The NvSci example is skipped because NvSci functionality is only included in NVIDIA Drive OS distributions of the CUDA Toolkit.

This means you needed and were given CMake, Make, GCC, OpenGL libraries, Vulkan libraries, etc, (and the CUDA Toolkit) without needing to figure that out on your own. Whoever prepared the environment took care of that for you.

Just git clone and flox activate and you're up and running.

If you’d like to explore some of the other examples, the mkdir build && ... command is what you'll run from inside an example directory the first time you want to build it.
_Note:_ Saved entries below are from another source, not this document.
Approximate values from a learned model for materials that may not exist:

Task: estimate the ML-r2SCAN and r2SCAN+rVV10 result for KPbBiBr6 in P-31c.
Answer: low-frequency dielectric constant 10

Task: estimate the ML-DFT-r2SCAN result for Na$_{2}$Si$_{2}$Pd$_{3}$Se$_{3}$O$_{5}$ in Pmm2.
Answer: low-frequency dielectric constant 9

Q: What does ML-DFT-r2SCAN give for Li$_{11}$ZrSb$_{5}$ in P$\bar{3}$m1?
A: The low-frequency dielectric constant is 23.

Task: estimate the ML-r2SCAN+rVV10 and HSE06 result for Cs$_{2}$MnS$_{2}$ in Ibam.
Answer: low-frequency dielectric constant 7

Task: estimate the ML-r2SCAN+U and HSE06 result for C$_{9}$H$_{6}$N$_{2}$OS$_{2}$ in P$\bar{1}$.
Answer: low-frequency dielectric constant 4.5

Task: estimate the ML-DFT-r2SCAN result for CsBeCl$_{3}$ in I4$_{1}$md.
Answer: low-frequency dielectric constant 5.1

Q: What does ML-DFT-r2SCAN give for ZnSi$_{2}$O$_{5}$ in P2$_{1}$?
A: The low-frequency dielectric constant is 4.7.

Task: estimate the ML-r2SCAN+U, with HSE06's ε∞ result for TlFe(SO4)2 in Pmn21.
Answer: low-frequency dielectric constant 13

A fitted model's guesses for known or invented materials (not first-principles results)

ML-r2SCAN+U gives HfWO4 (I41/amd) an energy of formation of -2.89 eV per atom.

Approximate values from a learned model for possibly hypothetical materials

When zirconium chloronitride (11-2) (space group Cm) (from the bulk band edges) is calculated with ML-HSE, the E<sub>vac</sub> − E<sub>VBM</sub> is 7.0 eV.

When a (010) slab of rubidium platinum oxide (Rb<sub>2</sub>PtO<sub>4</sub>) (space group Pnma) (from the bulk band edges) is calculated with ML-r²SCAN, the E<sub>vac</sub> − E<sub>VBM</sub> is 5.1 eV.

When the (001) surface of Ta3V7O25 (space group P4/n) (from the bulk band edges) is calculated with ML-HSE, the E<sub>vac</sub> − E<sub>VBM</sub> is 9.2 eV.

We ran ML-HSE on a (10-1) slab of strontium tantalum oxide (Sr<sub>3</sub>Ta<sub>2</sub>O<sub>8</sub>) (space group C2/c) (from the bulk band edges) and found that its E<sub>vac</sub> − E<sub>VBM</sub> is 6.3 eV.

TiMn<sub>2</sub>Co<sub>5</sub> (space group I4/mmm, #139) by ML-r2SCAN meta-GGA -> longitudinal sound speed 6.13 km/s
Values estimated by a neural network:

ML-r2SCAN+rVV10 run on NaYS2 (R-3m) finished: B0 = 52 GPa
ML-r2SCAN run on MnPd5Pt2 (Pbam) finished: B0 = 190 GPa
ML-r2SCAN run on HfScGaC (Pm) finished: B0 = 120 GPa
ML-r2SCAN run on Li5Mg9In2BRh4 (Cmmm) finished: B0 = 60 GPa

Feel free to play around!

Julia set

Now we're going to generate a rendering of the Julia set. Navigate to Samples/5_Domain_Specific/Mandelbrodt then run the following commands:

mkdir build && cd build && cmake .. && make -j8
./Mandelbrodt

This will open a window with a rendering of the Mandelbrodt set, and display some instructions for tweaking the output. Press the J key to switch from the Mandelbrodt set to the Julia set, then play around with colors. Here's an example of what the output can look like after tweaking some of the parameters.

PyTorch

Not only can you build against the CUDA Toolkit itself, but with Flox any package that depends on CUDA can be installed with CUDA acceleration automatically enabled. To demonstrate this, we'll build and run an example from the PyTorch examples repository, and this time we'll build the environment from scratch to see how easy it is.

Clone the PyTorch repository, navigate to the mnist example, and create a Flox environment in it:

git clone <https://github.com/pytorch/examples.git> pytorch-examples
cd pytorch-examples/mnist
flox init

At this point the Flox CLI will ask to install some packages for you, but in this case we want to say no because we'll select some different packages. Normally this is helpful and saves you time installing common packages for a given language ecosystem, but in this case we’re going to install some specific packages that have CUDA acceleration automatically enabled.

In this case we'll install the following packages:

$ flox install python3 flox-cuda/python3Packages.torch flox-cuda/python3Packages.torchvision
✅ 'python3' installed to environment 'mnist'
⚠️  'torch' installed only for the following systems: x86_64-linux, aarch64-linux
⚠️  'torchvision' installed only for the following systems: x86_64-linux

Now let's activate the environment and ensure that our CUDA installation is properly detected:

$ flox activate
$ python -c "import torch; print(torch.cuda.is_available())"
True

Now we can run the example to classify handwritten digits in the MNIST database:

$ python main.py
100.0%
100.0%
100.0%
100.0%
Train Epoch: 1 [0/60000 (0%)]   Loss: 2.299823
Train Epoch: 1 [640/60000 (1%)] Loss: 1.745035
Train Epoch: 1 [1280/60000 (2%)]        Loss: 0.988044
Train Epoch: 1 [1920/60000 (3%)]        Loss: 0.612987
Train Epoch: 1 [2560/60000 (4%)]        Loss: 0.333546
Train Epoch: 1 [3200/60000 (5%)]        Loss: 0.341566
...
Train Epoch: 14 [58880/60000 (98%)]     Loss: 0.032806
Train Epoch: 14 [59520/60000 (99%)]     Loss: 0.014871

Test set: Average loss: 0.0256, Accuracy: 9919/10000 (99%)

99% accuracy, nice!

This example took a little over 1 minute to run on a machine with an NVIDIA RTX 4090.

Conclusion

As you can see, getting started with Flox and CUDA is very straightforward. Installing the CUDA Toolkit for your project is just as easy as installing any other package. On top of that, installing a particular CUDA stack is extremely easy.